# Extract provided
This improvement reflects the increase in the average rate received on
interest earning assets of 20 basis points, more than offsetting the
increase in the average rate paid on interest bearing liabilities of
12 basis points. The increase in Provident Financial's overall rate on
interest earning assets was due to the increase in the rate received
on equipment leases. The increase in the average rate paid on interest
bearing liabilities was due to a higher average rate paid on demand
deposits and long-term debt. Interest rate swaps increased the net
interest margin by 22 basis points and 21 basis points during the
first six months of 1997 and 1996, respectively.
- 9 -
<PAGE>
In preparing the net interest margin tables, nonaccrual loan balances
are included in the average balances for loans and leases. Fees
included in interest and fees on loans and leases are as follows:
second quarter 1997 - $3.9 million, second quarter 1996 - $3.8
million, year-to-date 1997 - $8.2 million, and year-to-date 1996 -
$8.8 million.

# Task requirements
From the Provident Financial net interest margin text, list the four amounts of fees included in interest and fees on loans and leases, each with its period.

# Entries supplied

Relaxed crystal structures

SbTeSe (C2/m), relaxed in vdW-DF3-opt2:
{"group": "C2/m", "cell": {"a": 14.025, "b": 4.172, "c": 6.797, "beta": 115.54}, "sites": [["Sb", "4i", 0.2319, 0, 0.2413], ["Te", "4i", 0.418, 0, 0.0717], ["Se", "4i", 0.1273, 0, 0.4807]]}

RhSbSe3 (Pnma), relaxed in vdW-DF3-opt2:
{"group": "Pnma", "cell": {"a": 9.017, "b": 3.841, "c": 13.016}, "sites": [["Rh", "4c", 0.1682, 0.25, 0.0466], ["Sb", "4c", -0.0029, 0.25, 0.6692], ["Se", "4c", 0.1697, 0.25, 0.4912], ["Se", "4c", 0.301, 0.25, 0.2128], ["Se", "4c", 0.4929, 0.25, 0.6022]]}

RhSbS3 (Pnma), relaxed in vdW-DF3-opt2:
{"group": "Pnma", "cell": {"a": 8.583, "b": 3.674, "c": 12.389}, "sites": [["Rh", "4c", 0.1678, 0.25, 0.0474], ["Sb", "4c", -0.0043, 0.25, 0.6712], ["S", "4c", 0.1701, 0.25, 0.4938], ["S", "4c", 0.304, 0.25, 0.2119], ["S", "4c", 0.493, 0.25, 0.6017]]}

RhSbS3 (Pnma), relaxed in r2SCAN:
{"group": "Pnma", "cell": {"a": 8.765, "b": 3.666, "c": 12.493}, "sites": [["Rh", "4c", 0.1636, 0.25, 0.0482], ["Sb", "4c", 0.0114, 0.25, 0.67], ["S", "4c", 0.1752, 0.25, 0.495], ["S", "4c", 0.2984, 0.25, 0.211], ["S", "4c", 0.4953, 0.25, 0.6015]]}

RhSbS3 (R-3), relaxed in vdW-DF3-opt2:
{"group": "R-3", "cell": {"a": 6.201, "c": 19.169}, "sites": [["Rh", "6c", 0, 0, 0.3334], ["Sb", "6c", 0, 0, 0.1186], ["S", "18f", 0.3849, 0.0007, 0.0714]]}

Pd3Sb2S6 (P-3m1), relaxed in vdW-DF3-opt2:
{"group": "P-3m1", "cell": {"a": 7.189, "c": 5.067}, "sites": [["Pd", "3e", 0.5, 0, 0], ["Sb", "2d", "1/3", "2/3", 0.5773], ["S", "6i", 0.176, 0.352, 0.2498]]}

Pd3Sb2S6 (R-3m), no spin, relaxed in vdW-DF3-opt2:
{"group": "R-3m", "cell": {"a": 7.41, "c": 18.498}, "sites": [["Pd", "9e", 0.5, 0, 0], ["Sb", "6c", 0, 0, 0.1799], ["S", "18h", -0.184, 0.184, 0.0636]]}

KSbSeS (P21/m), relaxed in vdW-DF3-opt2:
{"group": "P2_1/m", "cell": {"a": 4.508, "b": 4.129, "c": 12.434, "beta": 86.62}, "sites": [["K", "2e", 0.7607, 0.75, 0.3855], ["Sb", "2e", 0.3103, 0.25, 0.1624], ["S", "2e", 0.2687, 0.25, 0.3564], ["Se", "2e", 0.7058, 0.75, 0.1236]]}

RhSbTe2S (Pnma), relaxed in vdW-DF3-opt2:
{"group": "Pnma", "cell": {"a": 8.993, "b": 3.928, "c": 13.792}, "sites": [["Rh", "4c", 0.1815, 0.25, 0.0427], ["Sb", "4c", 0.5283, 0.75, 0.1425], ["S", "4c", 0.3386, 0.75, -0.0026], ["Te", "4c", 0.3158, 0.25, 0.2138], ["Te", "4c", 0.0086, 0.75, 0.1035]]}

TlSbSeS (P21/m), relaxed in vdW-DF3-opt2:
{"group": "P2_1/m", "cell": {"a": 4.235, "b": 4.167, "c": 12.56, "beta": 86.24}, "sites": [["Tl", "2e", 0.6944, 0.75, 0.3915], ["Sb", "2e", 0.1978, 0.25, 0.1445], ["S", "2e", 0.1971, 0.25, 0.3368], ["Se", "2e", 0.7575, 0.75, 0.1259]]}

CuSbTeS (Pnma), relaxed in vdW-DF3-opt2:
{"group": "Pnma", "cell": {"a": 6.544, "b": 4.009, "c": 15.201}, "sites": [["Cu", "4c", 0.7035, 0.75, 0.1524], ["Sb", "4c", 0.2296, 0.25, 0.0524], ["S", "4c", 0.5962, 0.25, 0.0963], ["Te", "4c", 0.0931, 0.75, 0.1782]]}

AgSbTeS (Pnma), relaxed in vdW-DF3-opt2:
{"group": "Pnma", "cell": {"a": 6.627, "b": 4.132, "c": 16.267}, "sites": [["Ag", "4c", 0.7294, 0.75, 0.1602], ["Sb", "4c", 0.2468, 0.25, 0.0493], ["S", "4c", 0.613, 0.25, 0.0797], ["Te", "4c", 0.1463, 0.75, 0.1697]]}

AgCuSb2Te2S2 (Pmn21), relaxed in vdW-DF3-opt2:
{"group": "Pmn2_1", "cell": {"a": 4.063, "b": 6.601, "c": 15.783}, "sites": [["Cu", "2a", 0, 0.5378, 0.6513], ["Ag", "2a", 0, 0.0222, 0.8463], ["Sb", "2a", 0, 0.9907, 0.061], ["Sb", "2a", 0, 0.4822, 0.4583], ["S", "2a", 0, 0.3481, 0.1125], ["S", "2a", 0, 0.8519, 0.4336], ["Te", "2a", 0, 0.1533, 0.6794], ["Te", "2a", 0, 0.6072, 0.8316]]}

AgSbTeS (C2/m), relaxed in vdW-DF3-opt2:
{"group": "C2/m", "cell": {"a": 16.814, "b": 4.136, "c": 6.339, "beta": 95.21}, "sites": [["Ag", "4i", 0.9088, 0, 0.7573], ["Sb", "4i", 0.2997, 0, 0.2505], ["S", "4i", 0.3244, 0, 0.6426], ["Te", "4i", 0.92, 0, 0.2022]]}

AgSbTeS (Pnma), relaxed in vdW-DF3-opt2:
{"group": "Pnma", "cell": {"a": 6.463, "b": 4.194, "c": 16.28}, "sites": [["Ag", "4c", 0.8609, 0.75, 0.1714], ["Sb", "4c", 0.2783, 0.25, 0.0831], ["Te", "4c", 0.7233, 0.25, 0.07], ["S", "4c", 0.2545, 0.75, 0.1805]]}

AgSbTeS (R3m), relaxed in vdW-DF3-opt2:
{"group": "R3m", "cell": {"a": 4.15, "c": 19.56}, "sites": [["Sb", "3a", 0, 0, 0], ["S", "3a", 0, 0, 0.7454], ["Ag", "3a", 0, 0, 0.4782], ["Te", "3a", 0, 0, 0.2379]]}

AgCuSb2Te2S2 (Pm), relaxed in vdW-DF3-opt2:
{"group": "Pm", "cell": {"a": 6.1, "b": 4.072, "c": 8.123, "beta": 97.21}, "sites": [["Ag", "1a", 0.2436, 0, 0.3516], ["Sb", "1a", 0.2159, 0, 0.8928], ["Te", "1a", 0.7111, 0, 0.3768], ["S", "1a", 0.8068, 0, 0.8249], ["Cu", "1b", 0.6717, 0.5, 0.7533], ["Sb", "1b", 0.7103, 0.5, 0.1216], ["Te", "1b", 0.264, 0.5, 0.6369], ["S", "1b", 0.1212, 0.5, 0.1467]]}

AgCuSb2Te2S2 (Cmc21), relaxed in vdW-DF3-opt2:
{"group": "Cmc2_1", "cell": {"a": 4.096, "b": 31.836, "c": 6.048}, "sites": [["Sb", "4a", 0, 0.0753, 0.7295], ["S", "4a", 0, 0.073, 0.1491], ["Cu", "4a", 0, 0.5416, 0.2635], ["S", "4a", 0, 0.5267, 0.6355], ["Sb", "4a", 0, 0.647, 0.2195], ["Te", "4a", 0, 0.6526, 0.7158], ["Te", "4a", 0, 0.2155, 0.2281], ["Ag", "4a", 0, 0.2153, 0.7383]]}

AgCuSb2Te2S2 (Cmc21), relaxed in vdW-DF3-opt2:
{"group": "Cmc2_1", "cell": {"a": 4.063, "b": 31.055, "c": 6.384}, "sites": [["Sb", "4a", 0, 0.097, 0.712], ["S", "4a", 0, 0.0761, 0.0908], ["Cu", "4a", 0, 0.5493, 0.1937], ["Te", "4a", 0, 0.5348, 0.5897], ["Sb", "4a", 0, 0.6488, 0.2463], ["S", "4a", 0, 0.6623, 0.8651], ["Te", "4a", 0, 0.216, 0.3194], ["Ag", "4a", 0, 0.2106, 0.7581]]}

# Exercise response
- Second quarter 1997: $3.9 million
- Second quarter 1996: $3.8 million
- Year-to-date 1997: $8.2 million
- Year-to-date 1996: $8.8 million